SUCH SMALL PORTIONS
Stewart Lee
with Alistair Barry and Andrew Maxwell
• Maxwell’s Full Mooners,
The Comedy Store, London
• 29 March 2007
Lee all killer, despite the filler
The obvious problem with post-midnight comedy in a licensed Leicester
square venue is that you can count on the place being packed with
a largely undiscerning, inebriated horde. The night becomes as much
about the filler as the acts. There was a D.H. Lawrence spoof –
(a chance for two men with wobbling tummies to get naked, wrestle
and leap about in the delighted crowd); a fumbling chap called Tim
who blustered though (non) repartee with the compere, Andrew Maxwell;
and a rousing song from resident warbler Lady Carol of the Moon, who
outshone most
Luckily the acts themselves were worth the padding.
Stewart Lee likened performing at the Full Mooners to a game where
"you don’t know the rules and you suspect it may be a trap".
But of course, he knows the rules – all of them; sideways, backwards
and inside out.
His strategy is simple and devastatingly effective: beautifully timed
pauses, emphasis and judicious repetition: an endoscopy, a lubricated
anus, and floral print nightgown.
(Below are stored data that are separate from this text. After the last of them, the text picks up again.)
Compound & Symmetry & Case & Method & Remark & Result & experiment \\
\hline
thiospinel Sc$_{2}$MnS$_{4}$ & - & - & PW91 & - & magnetic moment per atom 0.7 μB per atom & - \\
GeS & Cmcm & - & HSE06@PBE & - & computed E$_{g}$ (direct) 1.458 eV & GeS (Pnma): smallest direct gap = 1.6 eV (single crystal, room-temperature absorption) \\
cubic Rb$_{2}$Se & - & +2.4% biaxial strain in the (110) plane, other dimensions held & r2SCAN+D3(BJ)-ATM & - & elastic strain energy 5.336 meV atom⁻¹; mean in-plane stress σ$_{∥}$ (positive = tensile) 0.792 GPa & - \\
In$_{2}$GaAlN$_{4}$ & Pm & +1% uniaxial strain along [010] & PBEsol & - & m$_{e}$* 0.10 m₀ & - \\
LiAg$_{2}$Al & Fm$\bar{3}$m & on the lattice of LiAg2In & PET-MAD-S 1.6 (machine-learned potential) & - & bulk modulus B 34 GPa & - \\
Ga$_{2}$AlSb$_{3}$ & Imm2 & - & PET-OMat-S (machine-learned potential) & - & lowest Γ-point phonon frequency excluding acoustic modes (imaginary reported as negative) 59.48 cm^-1 & - \\
ordered Ge$_{0.9}$Si$_{0.1}$ & I$\bar{4}$m2 & - & LDA & - & a 3.967 Å; unit-cell parameter c 27.88 Å; D$_{calc}$ 5.160 g/cm³; average nearest-neighbor distance ⟨d$_{NN}$⟩ 2.421 Å; shortest Si–neighbor distance in the first coordination shell 2.398 Å; maximum first-shell bond length around silicon 2.398 Å & - \\
B$_{2}$AlP$_{2}$Sb & P3m1 & - & PBE & without LO-TO splitting & highest optical phonon frequency at Γ 738 cm^-1 & - \\
Ga2Se2Te & R3m & - & LDA & - & D(E) averaged from about 0.2 eV below to about 0.2 eV above E$_{F}$ 0.295 states/eV per atom & - \\
ScTaO$_{4}$ & Cmc2$_{1}$ & - & SevenNet-l3i5 (machine-learned potential) & - & cell volume per atom 13 Å^3/atom & - \\
Hf2PtNiGe2 & P-4m2 & +2% biaxial strain in the (001) plane, other dimensions held & GW (G₀W₀@PBE) & - & computed E$_{g}$ (direct) 1.065 eV & - \\
Ti$_{2}$O$_{3}$ & R$\bar{3}$m & - & PBE & - & cell volume per atom 24 Å^3/atom & Ti2O3 (R-3c): volume = 10.53 Å³/atom (diffraction) \\
Sc$_{2}$In & P6$_{3}$/mmc & - & r2SCAN & - & cell volume per atom 23 Å^3/atom & - \\
HfW2MoS8 & P-6m2 & - & PBE+D3(BJ) & - & D(E) averaged from about 0.4 eV below to about 0.4 eV above E$_{F}$ 0.103 states/eV per atom & - \\
PtZrSnSe$_{6}$ & - & 2D form, on the lattice of HfZrSnSe6 & HSEsol & - & electron affinity χ 5.0 eV & - \\
YHfFe$_{4}$ & F$\bar{4}$3m & spins alternating (001) planes & PBEsol & - & cell volume per atom 14 Å^3/atom & - \\
CdGe$_{2}$SiTe$_{5}$ & P3m1 & -1.6% biaxial strain in the (0001) plane & rev-vdW-DF2 & - & a 4.068 Å; unit-cell parameter c 16.93 Å; D$_{calc}$ 6.322 g/cm³; average nearest-neighbor distance ⟨d$_{NN}$⟩ 2.871 Å; shortest Si–neighbor distance in the first coordination shell 2.760 Å; maximum first-shell bond length around silicon 2.998 Å & - \\
ordered In$_{0.5}$Al$_{1.5}$O$_{3}$ & R$\bar{3}$ & - & PBEsol & - & lowest Γ-point phonon frequency excluding acoustic modes (imaginary reported as negative) 127.3 cm^-1; mean high-frequency relative permittivity 3.526; n$_{∞}$ (orientational average) 1.878; optical anisotropy Δn (n$_{e}$ − n$_{o}$) -0.111 & - \\
ZrVN$_{2}$ & P4/mmm & - & r2SCAN & - & D(E) averaged from about 0.2 eV below to about 0.2 eV above E$_{F}$ 0.422 states/eV per atom; average Fermi velocity 3.941 10⁵ m/s; spin polarisation in the vicinity of the Fermi level 54.17 %; maximum site-projected spin moment 1.908 Bohr magnetons & - \\
B$_{6}$N$_{5}$P & Cm & - & r2SCAN & - & computed E$_{g}$ (direct) 2.368 eV & - \\
SrI$_{2}$ & Pnma & +1.5% uniaxial strain along [100] & HSE06@PBE & - & computed band gap 4.7 eV & - \\
FeSb2O4 & P42/mbc & - & PBE+U & - & cell volume per atom 17 Å^3/atom & volume = 15.58 Å³/atom (diffraction) \\
K$_{5}$CuSb$_{2}$ & R$\bar{3}$m & - & PET-OMat-S (machine-learned potential) & - & cell volume per atom 37 Å^3/atom & - \\
PdNi3Al4 & P4/mmm & - & SevenNet-0 (machine-learned potential) & - & enthalpy of formation -0.7 eV atom⁻¹ & - \\
Na$_{3}$LiZn$_{2}$S$_{4}$ & Imm2 & +2.4% uniaxial strain along [100] & PBEsol & - & cell volume per atom 20 Å^3/atom & - \\
NbW$_{2}$Al$_{6}$ & C222 & - & rSCAN & - & D(E) averaged from about 0.2 eV below to about 0.2 eV above E$_{F}$ 0.719 states/eV per atom & - \\
HfVN$_{2}$ & P$\bar{6}$m2 & - & PET-OMat-S (machine-learned potential) & - & bulk modulus B 271 GPa & - \\
Rb$_{6}$MnO$_{4}$ & P6$_{3}$mc & - & r2SCAN & not the ground state & magnetic moment per atom 0.5 μB per atom & - \\
IrCu$_{3}$ & C2/m & - & r2SCAN & - & D(E) averaged from about 0.2 eV below to about 0.2 eV above E$_{F}$ 0.640 states/eV per atom; average Fermi velocity 3.953 10⁵ m/s & - \\
BeF$_{2}$ & P6$_{2}$22 & - & PBEsol & - & computed band gap 8.1 eV & - \\
NiAl & C2/m & - & r2SCAN & - & shortest Ni–neighbor distance in the first coordination shell 2.429 Å; maximum first-shell bond length around nickel 2.739 Å & - \\
Na$_{2}$O & Pn$\bar{3}$m & - & LDA+U & - & C$_{11}$ 30.35 GPa; C$_{12}$ 36.77 GPa; C$_{44}$ 14.68 GPa & - \\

He also executed a lengthy hatchet
job on Joe Pasquale for stealing other people’s jokes; never
self righteous, just clever, cool and understated.
Lee sees the ridiculous, and points it out with unpretentious verve
and while most of his material was Edinburgh 2005 verbatim, it didn’t
really matter. His art is to make you laugh at what’s coming,
and if you know what that is, then so much the better.
Maxwell promised the baying crowd that Alistair Barry was more sloshed
than any of them, but Barry was still sharp enough to discourse on
a litany of British themes - gun crime, tornadoes, Empire and pissed
awkward sex - with just the right balance of energy, anger and charisma.
We don’t usually mention the compere, but since cape-wearing
young Dubliner Andrew Maxwell spent so much of the night on stage,
it should probably be noted that, while clutching a beer and howling
at fellow pissed-up ‘full mooners’, he managed to trot
out the usual cliches about inebriated weekends, the IRA, illegal
African immigrants and nuns having orgasms.